Updating a large set of FK'd tables can be a nightmare (this is what ORMs shine at).
Finally, some modern additions are quite unreadable, Postgres' JSON syntax, for example.
I'm not saying that PRQL solves any of the above, but these are all legit problems with "plain" SQL.
CTEs are a first step in structuring queries to make them decomposable. You can extract CTEs to functions and mark them stable and it's logically equivalent to the original query.
Whenever I am writing SQL I am not thinking in SQL, but I am thinking in what I consider to be the mathematical sound way, which I translate into SQL while writing. I consider thinking in SQL a much greater mental handicap than having to translate mentally into it.
I would prefer to write directly in what I would consider as a good query language and have it translated automatically into SQL, for compatibility with what is, for unfortunate historical reasons, the standard.
I have not attempted previously to do or use something like this, but work like that discussed here seems like a step in the right direction.
I don't think it's suggested that this replaces SQL. Use the right tool (and abstraction) for the job?
Actually why limit yourself with SQL...?
PRQL is a language compiled into SQL and makes certain hard-to-do things in SQL easy purely because it allows to streamline operations which SQL needs CTE joins or whatever hoop jumping to solve.
My favorite example which sounds easy but isn't - select the row which is MAX(...).
Because it's everywhere, has extensive documentation and tutorials, all database tools support it, all relational engines support it, some non-relational engines support it, all programming languages have library support for it, it can be accessed through command line tools as well as graphical interfaces, etc.
You think an industry is going to give up 50 years of infrastructure because some (typically junior) devs think the syntax is "kinda icky"?
> My favorite example which sound easy but isn't - select the row which is MAX(...).

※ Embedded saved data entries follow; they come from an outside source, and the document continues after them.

Relaxed structures: Si/Si0.78125Ge0.21875 on Ge(001)

Each layer is strained to the substrate's lattice, and an alloy is one quasirandom cell.

A superlattice of the two layers (Ge9Si87), relaxed in r2SCAN:
96
Lattice="7.9903 0 0 0 7.9903 0 0 0 31.8178" pbc="T T T"
Si 4 0.003 0.646
Si 4.001 3.992 0.649
Si 7.985 0.005 0.661
Si 7.984 3.99 0.653
Si 2 -0.001 1.965
Si 5.99 0.005 1.976
Si 1.998 3.995 1.963
Si 5.991 3.989 1.975
Si 1.999 1.998 3.283
Si 5.991 1.997 3.295
Si 1.999 5.992 3.283
Si 5.991 5.992 3.286
Si 0.002 1.997 4.604
Si 3.993 1.998 4.607
Si 0.001 5.993 4.601
Si 3.995 5.992 4.603
Si 0.001 -0.001 5.92
Si 0.001 3.996 5.92
Si 3.994 3.996 5.921
Si 3.994 7.989 5.921
Si 1.998 -0.001 7.239
Si 5.993 0 7.238
Si 1.998 3.996 7.238
Si 5.993 3.995 7.237
Si 1.998 1.998 8.555
Si 5.993 1.998 8.555
Si 1.998 5.992 8.555
Si 5.993 5.992 8.555
Si 0.001 2 9.871
Si 3.995 1.998 9.874
Si 0.001 5.991 9.87
Si 3.995 5.993 9.873
Si 0.001 0 11.182
Si 3.995 -0.001 11.192
Si 0.001 3.996 11.192
Si 3.995 3.996 11.191
Si 1.992 0 12.505
Si 1.999 3.995 12.512
Si 5.992 3.997 12.507
Si 5.999 7.989 12.501
Si 1.994 1.994 13.827
Si 5.997 1.995 13.815
Si 1.994 5.996 13.827
Si 5.997 5.996 13.825
Si 4.003 1.973 15.125
Si 7.984 2 15.146
Si 3.997 6.018 15.132
Si -0.001 5.991 15.152
Si 4.002 0.004 16.466
Si 7.984 0.003 16.46
Ge 4.001 3.992 16.472
Si 7.986 3.992 16.477
Si 1.993 0.025 17.762
Si 5.999 -0.001 17.797
Si 1.975 3.972 17.803
Si 6.017 3.996 17.828
Si 1.991 1.984 19.115
Si 6.001 1.99 19.127
Ge 1.992 6.007 19.124
Si 5.999 6.001 19.138
Si 3.992 1.967 20.425
Si 0.005 1.989 20.45
Si 4.016 6.022 20.464
Si 7.971 6.002 20.48
Si 3.998 0.013 21.795
Si 7.988 0.007 21.788
Si 0.022 3.99 21.768
Ge 3.971 3.983 21.775
Si 1.988 0.023 23.105
Si 6.002 0.026 23.112
Si 1.966 3.974 23.132
Ge 6.024 3.969 23.14
Si 1.962 1.989 24.45
Si 6.026 1.963 24.475
Ge 1.988 6.002 24.476
Ge 6.001 6.029 24.502
Si 0 1.985 25.817
Ge 3.993 1.966 25.786
Si 3.988 6.022 25.84
Si 0.005 6.003 25.869
Si 0.003 0.01 27.17
Ge 3.998 4.009 27.174
Si 7.987 3.983 27.152
Si 3.991 7.977 27.18
Si 1.994 0.026 28.485
Si 5.995 0.001 28.494
Si 1.967 3.968 28.492
Si 6.023 3.992 28.511
Si 1.993 1.996 29.826
Si 5.996 1.994 29.822
Ge 1.987 5.993 29.827
Si 6.002 5.995 29.823
Si 3.997 1.999 31.139
Si 7.988 1.993 31.148
Si 4.021 5.99 31.156
Si 7.962 5.997 31.175
H 7.22 8.609 15.264
Si 2.747 9.238 15.865
H 2.903 7.96 16.621
I 1.563 10.793 17.425

A slab (45 H, 1 I, 69 N and 46 Si atoms, net moment 1 μB), relaxed in r2SCAN+rVV10 with the first 60 atoms held:
161
Lattice="13.1581 0 0 -6.5791 11.3953 0 0 0 25" pbc="T T F"
H 10.907 0.976 6
H 6.859 1.361 6
H 1.971 1.461 6
H 4.328 4.775 6
H 0.28 5.159 6
H 8.55 5.26 6
H -2.251 8.573 6
H 6.859 8.958 6
H 1.971 9.058 6
H 4.546 1.866 6.36
H -0.657 2.727 6.36
H 9.268 3.005 6.359
H -2.033 5.664 6.36
H 5.922 6.525 6.36
H 2.69 6.803 6.359
H 4.546 9.463 6.36
H -0.657 10.323 6.36
H -3.89 10.602 6.359
N 8.772 0 7.197
Si 10.487 0.212 7.197
Si 7.731 1.378 7.197
Si 1.52 2.207 7.197
N -0.203 2.392 7.197
N 4.609 2.426 7.197
N 8.752 2.779 7.197
N 2.193 3.798 7.197
Si 3.908 4.011 7.197
Si 1.152 5.177 7.197
Si 8.099 6.006 7.197
N -1.97 6.225 7.197
N 6.376 6.19 7.197
N 2.173 6.577 7.197
N -4.386 7.597 7.197
Si -2.672 7.809 7.197
Si 7.731 8.975 7.197
Si 1.52 9.804 7.197
N -0.203 9.989 7.197
N 4.609 10.023 7.197
N -4.406 10.375 7.197
N 4.386 0 8.649
N 10.985 1.02 8.649
N 1.97 1.372 8.649
N 6.782 1.406 8.649
Si 5.059 1.591 8.649
Si -1.152 2.42 8.649
Si 9.251 3.586 8.649
N -2.193 3.798 8.649
N 4.406 4.818 8.649
N 0.203 5.205 8.649
N 8.549 5.171 8.649
Si -1.52 5.39 8.649
Si 5.427 6.218 8.649
Si 2.672 7.384 8.649
N 4.386 7.597 8.649
N -2.173 8.617 8.649
N 1.97 8.969 8.649
N 6.782 9.003 8.649
Si 5.059 9.188 8.649
Si -1.152 10.017 8.649
Si -3.908 11.183 8.649
N 8.772 -0.001 10.137
Si 10.494 0.201 10.103
Si 7.738 1.391 10.104
Si 1.505 2.208 10.102
N -0.22 2.391 10.095
N 4.62 2.414 10.095
N 8.76 2.792 10.095
N 2.193 3.799 10.131
Si 3.914 3.998 10.102
Si 1.158 5.188 10.102
Si 8.086 6.007 10.102
N -1.962 6.212 10.094
N 6.361 6.19 10.094
N 2.182 6.59 10.094
N -4.386 7.597 10.132
Si -2.665 7.797 10.102
Si 7.739 8.988 10.102
Si 1.504 9.805 10.098
N -0.219 9.989 10.093
N 4.617 10.01 10.095
N -4.399 10.39 10.095
N 4.384 0.003 11.645
N 10.99 1.002 11.558
N 1.951 1.378 11.556
N 6.798 1.417 11.56
Si 5.077 1.588 11.558
Si -1.162 2.41 11.558
Si 9.245 3.602 11.557
N -2.194 3.799 11.647
N 4.411 4.802 11.555
N 0.215 5.223 11.557
N 8.531 5.175 11.556
Si -1.506 5.386 11.556
Si 5.419 6.204 11.556
Si 2.674 7.397 11.551
N 4.389 7.597 11.647
N -2.168 8.6 11.556
N 1.951 8.97 11.552
N 6.797 9.018 11.556
Si 5.079 9.184 11.553
Si -1.169 10.008 11.551
Si -3.914 11.201 11.557
N -0.154 2.429 12.936
N 4.569 2.454 12.939
N 8.754 2.724 12.937
N 6.425 6.22 12.936
N -2.02 6.252 12.936
N 2.19 6.517 12.94
N -0.159 10.028 12.928
N 4.56 10.053 12.932
N -4.405 10.324 12.938
Si 10.481 0.234 13.027
Si 7.72 1.368 13.029
Si 1.54 2.212 13.02
Si 3.903 4.024 13.021
Si 1.144 5.157 13.019
Si 8.118 6.008 13.021
Si -2.682 7.826 13.021
Si 7.724 8.962 13.021
Si 1.529 9.823 12.996
N 8.774 -0.001 13.203
N 2.197 3.801 13.178
N -4.387 7.599 13.184
H 4.15 1.822 13.624
H 9.509 2.685 13.624
H -0.49 3.111 13.619
H -2.438 5.619 13.62
H 2.979 6.411 13.584
H 6.079 6.893 13.621
H -3.647 10.279 13.621
H -0.501 10.703 13.615
H 4.236 9.413 13.653
H 1.759 7.903 14.24
N 10.925 1.145 14.419
N 6.723 1.288 14.431
N 2.107 1.382 14.423
N 4.331 4.942 14.414
N 0.146 5.104 14.425
N 8.68 5.175 14.424
N -2.239 8.73 14.423
N 1.979 8.894 14.395
N 6.72 8.898 14.428
H 11.903 1.373 14.537
H -0.531 5.848 14.534
H 1.799 0.429 14.563
H 6.051 2.026 14.59
H 8.366 4.225 14.565
H 5.303 5.161 14.581
H -1.26 8.938 14.563
H 6.1 9.679 14.596
H 10.509 0.832 15.286
H 7.187 1.007 15.285
H 2.059 1.918 15.28
H 3.838 4.723 15.269
H 0.655 4.954 15.287
H 8.636 5.711 15.282
H -2.675 8.421 15.282
H 7.205 8.634 15.276
Si 2.197 9.391 16.003
H 3.42 10.25 16.143
I 2.613 7.358 17.365

A slab (45 H, 1 I, 69 N and 46 Si atoms, net moment 1 μB), relaxed in r2SCAN+rVV10 with the first 60 atoms held:
161
Lattice="13.1581 0 0 -6.5791 11.3953 0 0 0 25" pbc="T T F"
H 10.907 0.976 6
H 6.859 1.361 6
H 1.971 1.461 6
H 4.328 4.775 6
H 0.28 5.159 6
H 8.55 5.26 6
H -2.251 8.573 6
H 6.859 8.958 6
H 1.971 9.058 6
H 4.546 1.866 6.36
H -0.657 2.727 6.36
H 9.268 3.005 6.359
O 3.048 9.455 5.765
O 2.047 1.729 5.938
O 4.214 3.856 5.929
O 1.476 4.509 5.923
O 6.403 5.981 5.916
O 3.651 6.63 5.851
O 5.86 8.709 5.881
O 7.646 0.301 6.025
O 9.874 2.394 5.984
O 8.598 8.078 5.964
O 10.774 10.181 5.998
Ga 8.178 2.051 6.946
Ga 2.646 3.277 6.926
Ga 4.834 5.422 6.89
Ga 1.89 6.247 6.943
Ga 4.073 8.355 6.936
Ga 6.217 10.392 6.867
Ga 0.518 1.14 6.973
Ga 10.288 4.167 6.981
Ga 7.054 7.476 6.95
Ga 9.23 9.593 7.006
O 9.269 0.789 8.031
O 0.899 2.904 7.979
O 8.728 3.566 8.023
O 3.107 5.033 7.971
O 0.36 5.659 8.023
O 5.284 7.152 7.958
O 2.53 7.776 7.975
O 7.453 9.278 8.014
O 4.724 9.9 7.979
O 6.475 1.511 8.121
O 1.53 0.077 8.232
O 3.66 2.207 8.175
O 5.891 4.398 8.178
O 8.084 6.442 8.232
O 10.258 8.544 8.261
Ga 3.237 0.507 8.755
Ga 5.232 2.837 8.774
Ga 7.587 4.772 8.805
Ga 9.789 6.849 8.799
Ga 1.387 8.963 8.778
H 6.744 1.067 8.942
Ga 0.788 3.059 9.832
Ga 2.958 5.194 9.832
Ga 5.174 7.269 9.819
Ga 9.256 0.879 9.894
Ga 7.404 9.306 9.885
O 0.343 1.368 10.429
O 2.486 3.499 10.391
O 4.659 5.61 10.424
O 6.868 7.661 10.446
O 9.063 9.801 10.491
O 3.171 0.665 10.628
O 5.247 2.84 10.627
O 10.208 4.228 10.644
O 4.041 8.468 10.628
O 1.283 9.102 10.646
O 5.975 0.023 10.656
O 8.04 2.031 10.709
O 7.459 4.864 10.683
O 1.823 6.365 10.672
O 9.672 6.981 10.675
Ga 1.389 0.279 11.634
Ga 6.391 1.659 11.596
Ga 4.676 10.002 11.629
Ga 3.493 2.457 11.663
Ga 8.675 3.652 11.675
Ga 5.675 4.592 11.717
Ga 0.271 5.758 11.69
Ga 7.909 6.614 11.718
Ga 2.485 7.884 11.666
Ga 10.137 8.702 11.677
O 10.727 10.275 12.639
O 4.796 1.188 12.705
O 2.001 1.812 12.657
O 6.922 3.256 12.735
O 4.129 3.974 12.673
O 6.339 6.077 12.727
O 8.56 8.167 12.678
O 2.903 9.626 12.674
O 9.704 2.545 12.846
O 9.12 5.404 12.778
O 0.704 7.535 12.804
O 5.747 8.945 12.833
O 1.306 4.675 12.854
O 3.486 6.862 12.95
H 7.687 0.284 12.964
Ga 9.263 0.861 13.389
Ga 0.819 3.002 13.403
Ga 2.967 5.173 13.472
Ga 5.178 7.303 13.473
Ga 7.429 9.309 13.472
Al 2.793 9.739 14.449
Al 4.683 1.204 14.526
Al 6.905 3.37 14.55
Al 9.147 5.505 14.606
Al 0.572 7.647 14.623
O 6.346 1.712 14.931
O 4.459 10.147 14.925
O 1.295 0.263 15.14
O 8.562 3.879 15.059
O 0.197 5.975 15.119
O 9.072 0.964 15.191
O 0.742 2.927 15.228
O 5.682 4.516 15.21
O 2.171 8.245 15.175
O 2.892 5.06 15.276
O 8.017 6.689 15.315
O 5.348 7.383 15.317
O 7.278 9.508 15.272
O 3.545 2.308 15.352
O 9.985 8.761 15.412
Al 6.441 6.067 15.921
Al 1.862 1.725 16.015
Al 7.303 0.688 16.149
Al 4.068 3.899 16.107
Al 9.647 2.76 16.23
Al 5.556 9.059 16.183
Al 10.5 10.357 16.201
Al 1.365 5.162 16.459
Al 8.469 8.291 16.46
O 5.632 0.156 17.038
O 7.955 2.291 17.025
Al 2.342 8.32 16.99
O 0.097 1.387 17.126
O 10.478 4.186 17.194
O 1.502 6.788 17.346
O 6.753 8.102 17.347
O 3.953 9.065 17.259
O 8.72 10.216 17.258
O 2.65 4.163 17.429
O 6.936 5.253 17.396
O 1.044 9.479 17.456
O 2.602 1.051 17.55
O 5.097 3.512 17.665
O 9.313 7.185 17.713
Al 4.091 0.157 17.922
Al 6.974 3.403 18.096
Al 1.073 0.449 18.301
Al 8.216 5.932 18.377
Al 3.81 4.106 18.729
Al 0.333 7.407 18.708
Al 7.794 0.514 18.859
Al 10.221 4.093 18.931
O 8.466 4.239 18.986
Al 6.624 8.257 19.129
O 6.633 1.898 19.159
O 10.704 5.735 19.563
O 2.104 7.899 19.612
O 4.375 0.436 19.666
O 4.173 5.555 19.658
O 7.482 6.793 19.729
O 4.919 8.331 19.712
O 7.544 9.615 19.727
O 9.155 0.676 19.901
O 0.474 2.856 19.853
O 10.302 8.576 19.927
O 1.175 0.164 19.963
O 3.49 2.925 20
Al 3.605 7.167 20.119
Al 5.221 2.057 20.279
Al 1.945 3.056 20.825
Al 4.414 9.705 20.799
Al 10.537 1.263 20.918
Al 1.234 9.095 20.856
Al 9.064 9.586 20.886
O 5.82 3.711 20.958
Al 5.032 5.289 21.337
Al 0.329 5.809 21.314
Al 7.988 6.483 21.405
O 1.667 4.647 21.67
O 9.244 5.226 21.84
O 4.087 6.849 21.802
O 2.916 9.413 21.768
O 8.649 8.019 21.933
O 10.606 10.226 21.93
O 5.404 1.464 21.973
O 1.573 1.812 21.959
O 0.91 7.316 21.998
O 6.407 6.228 22.08
O 5.547 9.305 22.084
O 9.5 2.2 22.239
O 8.148 10.539 22.321
Al 6.163 0.057 22.747
Al 5.612 3.125 22.758
O 4.292 4.393 22.758
Al 5.483 7.631 22.829
Al 8.894 3.724 22.898
Al 9.26 0.639 23.22
Al 2.653 4.749 23.17
O 7.195 3.696 23.486
Al 3.101 9.401 23.558
Al 1.739 1.711 23.683
Al 0.98 7.363 23.733
Al 8.626 8.281 23.682
O 6.918 7.953 23.996
O 3.056 0.521 24.1
O 2.064 3.398 24.152
O 2.192 6.122 24.213
O 9.867 7.031 24.24
O 4.266 8.149 24.188
O 1.524 8.945 24.263
O 0.237 1.021 24.362
O 5.273 2.411 24.404
O 9.755 4.131 24.414
O 9.41 9.72 24.409
O 6.203 10.491 24.503
O 8.259 1.666 24.676
Al 4.49 0.966 25.138
Al 6.821 2.877 25.139
Al 9.582 5.648 25.294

If you look earlier in the comments you will see queries that have "DISTINCT ON" in them. It solves the problem that sounds easy, but actually is pretty easy if you know SQL.
2. Propose newer, simpler language to take care of these
3. Newer, simpler language lacks features of original language
4. Newer language adds features, making it more complicated
5. GOTO 1
I'm working on a new language that compiles directly to Postgres' post-analysis structs. It's working out pretty well so far, but my chosen "universal set" (aggregation/array/subquery/... as one thing) semantics are sometimes a pain to encode.
For example, I want to have universal broadcasting of operators on subquery results, array values, and aggregated columns. To do this, I need to know which of these the operand expressions represent, which is slow or impossible with transpilation.
PRQL and EdgeQL (EdgeDB) are the most interesting ones to watch how they evolve, though.
I've also written a PG extension to make jq available in Postgres [0]
I believe Postgres, in general, will flourish as a host for DSL languages [1].
0: https://github.com/Florents-Tselai/pgJQ 1: https://tselai.com/pgjq-dsl-database.html
We'll soon be announcing some interesting developments on that front, stay tuned :)
"A jaw-dropping amount of effort has been spent attempting to bridge the gap between the relational paradigm of SQL and the object-oriented nature of modern programming languages. EdgeDB sidesteps this problem by modeling data in an object-relational way."
All the best to the team. I however truly hope this isn't the direction the industry moves toward. I thought we learned our lesson from MongoDB. I still believe data is best modeled in sets, not objects.The solution isn't for databases to become more like object stores but for general purpose programming languages to be more amenable to seamless access of set-oriented data.
More stuff like this:
This is one of the great HN mysteries to me, and if anyone can shed some light on it, it would be much appreciated.
Could be wrong though, just writing this from memory.
It's confusing, but greying out is used on HN for a single purpose: to discourage reading (and therefore writing).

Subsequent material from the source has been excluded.